Tickets for IMAX screenings went on sale Monday, and most of the midnight screenings were pretty much zapped instantly. This after select theaters put theirs on sale back in January and, yep, sold out. Insanity. Here's hoping there's something really special underneath all that hype. (I'm sure there is.)
Christopher Nolan's Batman series has largely been defined, I think, by the work James Newton Howard and Hans Zimmer have done with the music. Unfortunately, neither "Batman Begins" nor "The Dark Knight" were nominated by the Academy (the latter stirring quite the controversy in 2008, with Zimmer even going before the Academy to state his case when eligibility came into question). But that's to be expected with that branch.
Alas, this time around, it's just Zimmer on the score. Howard was committed to other projects so it's a shame he wasn't on board, but judging by some early samples, that hasn't made for any drastic shifts. The percussive intensity of the music is still there (which has always had more of a Howard vibe to me), but the eerie, swelling elements (which has always felt more Zimmer-ish) have been amped up a bit. It's the end of an epic after all, so that makes sense.
Interesting to me is how so much of the score kind of calls back to "Batman Begins," particularly one track called "Despair." And there's even another track called "Why Do We Fall," which recalls Alfred's relationship to Bruce in the first film. And the final track, "Rise," brings back that child solo that was so prevalent in the "Begins" score, too.
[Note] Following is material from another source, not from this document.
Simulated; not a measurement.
{"series": "AlN with 4 X on cation sites and 4 Hf on cation sites, in a cell of 48 formula units, stress-free", "what_changes": "the element X", "about": "These values are gathered from the members' own records, and the series may have further members that aren't given here. A pair of members is compared in the methods that have both. The methods disagree on it if two put it in opposite orders, each by more than any stated margin, and it's otherwise too close to tell if one is within that margin. Signs are counted likewise. A percentage is null where the mean size is within the margin. Agreement between methods doesn't show that they're right.", "quantities": [{"quantity": "the rock salt phase's energy over the wurtzite phase's, in meV per formula unit", "methods_and_checks": ["DFT, from structures that the learned potential PET-MAD proposed. Each semilocal functional has its own relaxations, and any other method is a single point on those of r²SCAN+rVV10. Rock salt's cations are always quasi-random. The nearest checks against measurements follow, for r²SCAN+rVV10. The dopant's share past which rock salt is lower than wurtzite, against where it first appears in films: 33% off on 4 values (mark 25%). This missed our marks. It's 49% against 35 to 40% in AlScN, 37% against 58% in ZnMgO, and 19% against 30% in AlCrN."], "members": [{"member": "Mg", "r²SCAN+rVV10": 212.2, "r²SCAN": 255.3, "PBEsol": 129.7, "LDA": 114.1, "HSE06": 209.5}, {"member": "Ca", "r²SCAN+rVV10": 272.4, "r²SCAN": 315.9, "PBEsol": 181.6, "LDA": 167.1, "HSE06": 274.0}, {"member": "Zn", "r²SCAN+rVV10": 285.4, "r²SCAN": 329.4, "PBEsol": 202.5, "LDA": 191.6, "HSE06": 283.2}], "agreement": {"margin": 2.0, "all methods": {"on_each_member's_sign": {"agree": 3, "disagree": 0}, "on_each_pair's_order": {"agree": 3, "disagree": 0}}, "r²SCAN against r²SCAN+rVV10": {"on_each_member's_sign": {"agree": 3, "disagree": 0}, "on_each_pair's_order": {"agree": 3, "disagree": 0}, "mean_difference": 43.5, "mean_absolute_difference_as_percent_of_the_mean_size": 17.0, "mean_absolute_difference_in_changes_between_members_as_percent_of_their_mean_size": 1.2}, "PBEsol against r²SCAN+rVV10": {"on_each_member's_sign": {"agree": 3, "disagree": 0}, "on_each_pair's_order": {"agree": 3, "disagree": 0}, "mean_difference": -85.4, "mean_absolute_difference_as_percent_of_the_mean_size": 33.3, "mean_absolute_difference_in_changes_between_members_as_percent_of_their_mean_size": 11.3}, "LDA against r²SCAN+rVV10": {"on_each_member's_sign": {"agree": 3, "disagree": 0}, "on_each_pair's_order": {"agree": 3, "disagree": 0}, "mean_difference": -99.1, "mean_absolute_difference_as_percent_of_the_mean_size": 38.6, "mean_absolute_difference_in_changes_between_members_as_percent_of_their_mean_size": 15.7}, "HSE06 against r²SCAN+rVV10": {"on_each_member's_sign": {"agree": 3, "disagree": 0}, "on_each_pair's_order": {"agree": 3, "disagree": 0}, "mean_difference": -1.1, "mean_absolute_difference_as_percent_of_the_mean_size": 0.8, "mean_absolute_difference_in_changes_between_members_as_percent_of_their_mean_size": 5.9}}}, {"quantity": "the wurtzite phase's gap, in eV", "methods_and_checks": ["DFT, from structures that the learned potential PET-MAD proposed. Each semilocal functional has its own relaxations, and any other method is a single point on those of r²SCAN+rVV10. The gap counts a defect's level. The nearest checks against measurements follow. The HSE06 gap, against AlScN, AlBN, AlYN and ZnMgO films: 12% off on 13 values (mark 10%); the changes are 39% off; 7 of 8 go the right way. This missed our marks."], "members": [{"member": "Mg", "r²SCAN+rVV10": 3.16, "r²SCAN": 3.18, "PBEsol": 2.71, "LDA": 2.7, "HSE06": 3.95}, {"member": "Ca", "r²SCAN+rVV10": 2.89, "r²SCAN": 2.91, "PBEsol": 2.48, "LDA": 2.46, "HSE06": 3.71}, {"member": "Zn", "r²SCAN+rVV10": 2.91, "r²SCAN": 2.94, "PBEsol": 2.51, "LDA": 2.49, "HSE06": 3.74}], "agreement": {"margin": 0.03, "all methods": {"on_each_member's_sign": {"agree": 3, "disagree": 0}, "on_each_pair's_order": {"agree": 2, "disagree": 0, "too_close_to_tell": 1}}, "r²SCAN against r²SCAN+rVV10": {"on_each_member's_sign": {"agree": 3, "disagree": 0}, "on_each_pair's_order": {"agree": 2, "disagree": 0, "too_close_to_tell": 1}, "mean_difference": 0.0233, "mean_absolute_difference_as_percent_of_the_mean_size": 0.8, "mean_absolute_difference_in_changes_between_members_as_percent_of_their_mean_size": 3.7}, "PBEsol against r²SCAN+rVV10": {"on_each_member's_sign": {"agree": 3, "disagree": 0}, "on_each_pair's_order": {"agree": 2, "disagree": 0, "too_close_to_tell": 1}, "mean_difference": -0.42, "mean_absolute_difference_as_percent_of_the_mean_size": 14.1, "mean_absolute_difference_in_changes_between_members_as_percent_of_their_mean_size": 18.5}, "LDA against r²SCAN+rVV10": {"on_each_member's_sign": {"agree": 3, "disagree": 0}, "on_each_pair's_order": {"agree": 2, "disagree": 0, "too_close_to_tell": 1}, "mean_difference": -0.437, "mean_absolute_difference_as_percent_of_the_mean_size": 14.6, "mean_absolute_difference_in_changes_between_members_as_percent_of_their_mean_size": 14.8}, "HSE06 against r²SCAN+rVV10": {"on_each_member's_sign": {"agree": 3, "disagree": 0}, "on_each_pair's_order": {"agree": 2, "disagree": 0, "too_close_to_tell": 1}, "mean_difference": 0.813, "mean_absolute_difference_as_percent_of_the_mean_size": 27.2, "mean_absolute_difference_in_changes_between_members_as_percent_of_their_mean_size": 14.8}}}, {"quantity": "the barrier to uniform reversal by the layered hexagonal structure, in meV per formula unit", "methods_and_checks": ["DFT, from structures that the learned potential PET-MAD proposed. Each semilocal functional has its own relaxations, and any other method is a single point on those of r²SCAN+rVV10. Barriers have no measured values. The nearest checks against measurements follow, for r²SCAN+rVV10. The steepest slope of a uniform reversal's energy against its polarisation, in stress-free cells, against alloy films' coercive fields: 4.0 times as large on 9 values (mark 50%). This missed our marks. In clamped AlScN it's 6 times. Films switch by nuclei and moving walls. That slope's relative changes, against those of coercive fields: the changes are 39% off; 12 of 14 go the right way. This met our marks."], "members": [{"member": "Mg", "r²SCAN+rVV10": 150.0, "r²SCAN": 158.9, "PBEsol": 121.7, "LDA": 118.9, "HSE06": 148.0}, {"member": "Ca", "r²SCAN+rVV10": 191.1, "r²SCAN": 201.1, "PBEsol": 151.7, "LDA": 148.0, "HSE06": 189.0}, {"member": "Zn", "r²SCAN+rVV10": 186.2, "r²SCAN": 196.1, "PBEsol": 154.7, "LDA": 153.4, "HSE06": 183.7}], "agreement": {"margin": 2.0, "all methods": {"on_each_member's_sign": {"agree": 3, "disagree": 0}, "on_each_pair's_order": {"agree": 2, "disagree": 1}}, "r²SCAN against r²SCAN+rVV10": {"on_each_member's_sign": {"agree": 3, "disagree": 0}, "on_each_pair's_order": {"agree": 3, "disagree": 0}, "mean_difference": 9.6, "mean_absolute_difference_as_percent_of_the_mean_size": 5.5, "mean_absolute_difference_in_changes_between_members_as_percent_of_their_mean_size": 2.7}, "PBEsol against r²SCAN+rVV10": {"on_each_member's_sign": {"agree": 3, "disagree": 0}, "on_each_pair's_order": {"agree": 2, "disagree": 1}, "mean_difference": -33.1, "mean_absolute_difference_as_percent_of_the_mean_size": 18.8, "mean_absolute_difference_in_changes_between_members_as_percent_of_their_mean_size": 27.0}, "LDA against r²SCAN+rVV10": {"on_each_member's_sign": {"agree": 3, "disagree": 0}, "on_each_pair's_order": {"agree": 2, "disagree": 1}, "mean_difference": -35.7, "mean_absolute_difference_as_percent_of_the_mean_size": 20.3, "mean_absolute_difference_in_changes_between_members_as_percent_of_their_mean_size": 29.2}, "HSE06 against r²SCAN+rVV10": {"on_each_member's_sign": {"agree": 3, "disagree": 0}, "on_each_pair's_order": {"agree": 3, "disagree": 0}, "mean_difference": -2.2, "mean_absolute_difference_as_percent_of_the_mean_size": 1.3, "mean_absolute_difference_in_changes_between_members_as_percent_of_their_mean_size": 1.2}}}, {"quantity": "the barrier on the lowest free path found, in meV per formula unit", "methods_and_checks": ["DFT, from structures that the learned potential PET-MAD proposed. Each semilocal functional has its own relaxations, and any other method is a single point on those of r²SCAN+rVV10. On a free path the rows of atoms needn't reverse in step, so its barrier depends on the cell's size. Barriers have no measured values. The nearest checks against measurements follow, for r²SCAN+rVV10. The steepest slope of a uniform reversal's energy against its polarisation, in stress-free cells, against alloy films' coercive fields: 4.0 times as large on 9 values (mark 50%). This missed our marks. In clamped AlScN it's 6 times. Films switch by nuclei and moving walls. That slope's relative changes, against those of coercive fields: the changes are 39% off; 12 of 14 go the right way. This met our marks."], "members": [{"member": "Mg", "r²SCAN+rVV10": 83.2, "r²SCAN": 80.2, "PBEsol": 81.0, "LDA": 83.8, "HSE06": 80.3}, {"member": "Ca", "r²SCAN+rVV10": 72.8, "r²SCAN": 69.9, "PBEsol": 69.7, "LDA": 72.4, "HSE06": 68.9}, {"member": "Zn", "r²SCAN+rVV10": 83.5, "r²SCAN": 80.4, "PBEsol": 80.7, "LDA": 83.7, "HSE06": 79.6}], "agreement": {"margin": 2.0, "all methods": {"on_each_member's_sign": {"agree": 3, "disagree": 0}, "on_each_pair's_order": {"agree": 2, "disagree": 0, "too_close_to_tell": 1}}, "r²SCAN against r²SCAN+rVV10": {"on_each_member's_sign": {"agree": 3, "disagree": 0}, "on_each_pair's_order": {"agree": 2, "disagree": 0, "too_close_to_tell": 1}, "mean_difference": -3.0, "mean_absolute_difference_as_percent_of_the_mean_size": 3.8, "mean_absolute_difference_in_changes_between_members_as_percent_of_their_mean_size": 1.9}, "PBEsol against r²SCAN+rVV10": {"on_each_member's_sign": {"agree": 3, "disagree": 0}, "on_each_pair's_order": {"agree": 2, "disagree": 0, "too_close_to_tell": 1}, "mean_difference": -2.7, "mean_absolute_difference_as_percent_of_the_mean_size": 3.4, "mean_absolute_difference_in_changes_between_members_as_percent_of_their_mean_size": 8.4}, "LDA against r²SCAN+rVV10": {"on_each_member's_sign": {"agree": 3, "disagree": 0}, "on_each_pair's_order": {"agree": 2, "disagree": 0, "too_close_to_tell": 1}, "mean_difference": 0.133, "mean_absolute_difference_as_percent_of_the_mean_size": 0.5, "mean_absolute_difference_in_changes_between_members_as_percent_of_their_mean_size": 9.3}, "HSE06 against r²SCAN+rVV10": {"on_each_member's_sign": {"agree": 3, "disagree": 0}, "on_each_pair's_order": {"agree": 2, "disagree": 0, "too_close_to_tell": 1}, "mean_difference": -3.57, "mean_absolute_difference_as_percent_of_the_mean_size": 4.5, "mean_absolute_difference_in_changes_between_members_as_percent_of_their_mean_size": 9.3}}}, {"quantity": "the polarisation that reverses by the layered hexagonal structure, in μC/cm²", "methods_and_checks": ["DFT, from structures that the learned potential PET-MAD proposed. Each semilocal functional has its own relaxations, and any other method is a single point on those of r²SCAN+rVV10. The nearest checks against measurements follow, for r²SCAN+rVV10. The polarisation, against the remanent one of AlScN, AlBN, AlYN, AlGdN, GaScN and ZnMgO films: 7% off on 15 values (mark 10%); the changes are 37% off; 6 of 6 go the right way. This met our marks."], "members": [{"member": "Mg", "r²SCAN+rVV10": 124.1, "r²SCAN": 124.1, "PBEsol": 122.9, "LDA": 124.6}, {"member": "Ca", "r²SCAN+rVV10": 122.4, "r²SCAN": 122.3, "PBEsol": 121.3, "LDA": 122.9}, {"member": "Zn", "r²SCAN+rVV10": 125.5, "r²SCAN": 125.4, "PBEsol": 124.4, "LDA": 126.3}], "agreement": {"margin": 0.3, "all methods": {"on_each_member's_sign": {"agree": 3, "disagree": 0}, "on_each_pair's_order": {"agree": 3, "disagree": 0}}, "r²SCAN against r²SCAN+rVV10": {"on_each_member's_sign": {"agree": 3, "disagree": 0}, "on_each_pair's_order": {"agree": 3, "disagree": 0}, "mean_difference": -0.0667, "mean_absolute_difference_as_percent_of_the_mean_size": 0.1, "mean_absolute_difference_in_changes_between_members_as_percent_of_their_mean_size": 3.2}, "PBEsol against r²SCAN+rVV10": {"on_each_member's_sign": {"agree": 3, "disagree": 0}, "on_each_pair's_order": {"agree": 3, "disagree": 0}, "mean_difference": -1.13, "mean_absolute_difference_as_percent_of_the_mean_size": 0.9, "mean_absolute_difference_in_changes_between_members_as_percent_of_their_mean_size": 3.2}, "LDA against r²SCAN+rVV10": {"on_each_member's_sign": {"agree": 3, "disagree": 0}, "on_each_pair's_order": {"agree": 3, "disagree": 0}, "mean_difference": 0.6, "mean_absolute_difference_as_percent_of_the_mean_size": 0.5, "mean_absolute_difference_in_changes_between_members_as_percent_of_their_mean_size": 9.7}}}]}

On that note, as excited as I am in general for a new Batman film, I'm mostly interested in how it will tie in to the first one and make for a cohesive, definitive, (hopefully) thematically virtuous piece of a greater whole. Much of Nolan's language has been about ending the story, about completing the story, and that says to me he's interested in the body of work as much as the individual installment.
The whole thing was originally laid out as a trilogy way back before "Batman Begins" went into production, so that all makes sense. But I imagine we'll never really know what the death of Heath Ledger did to derail, or at the very least, detour that original vision.
Have a listen to the 30-second samples of each track on "The Dark Knight Rises" soundtrack (courtesy of Batman-News.com) and check out the cover art below. Some of the track titles might be considered spoilerish to some, I don't really think so.
"The Dark Knight Rises" soundtrack will be available on July 17. The film hits theaters July 20.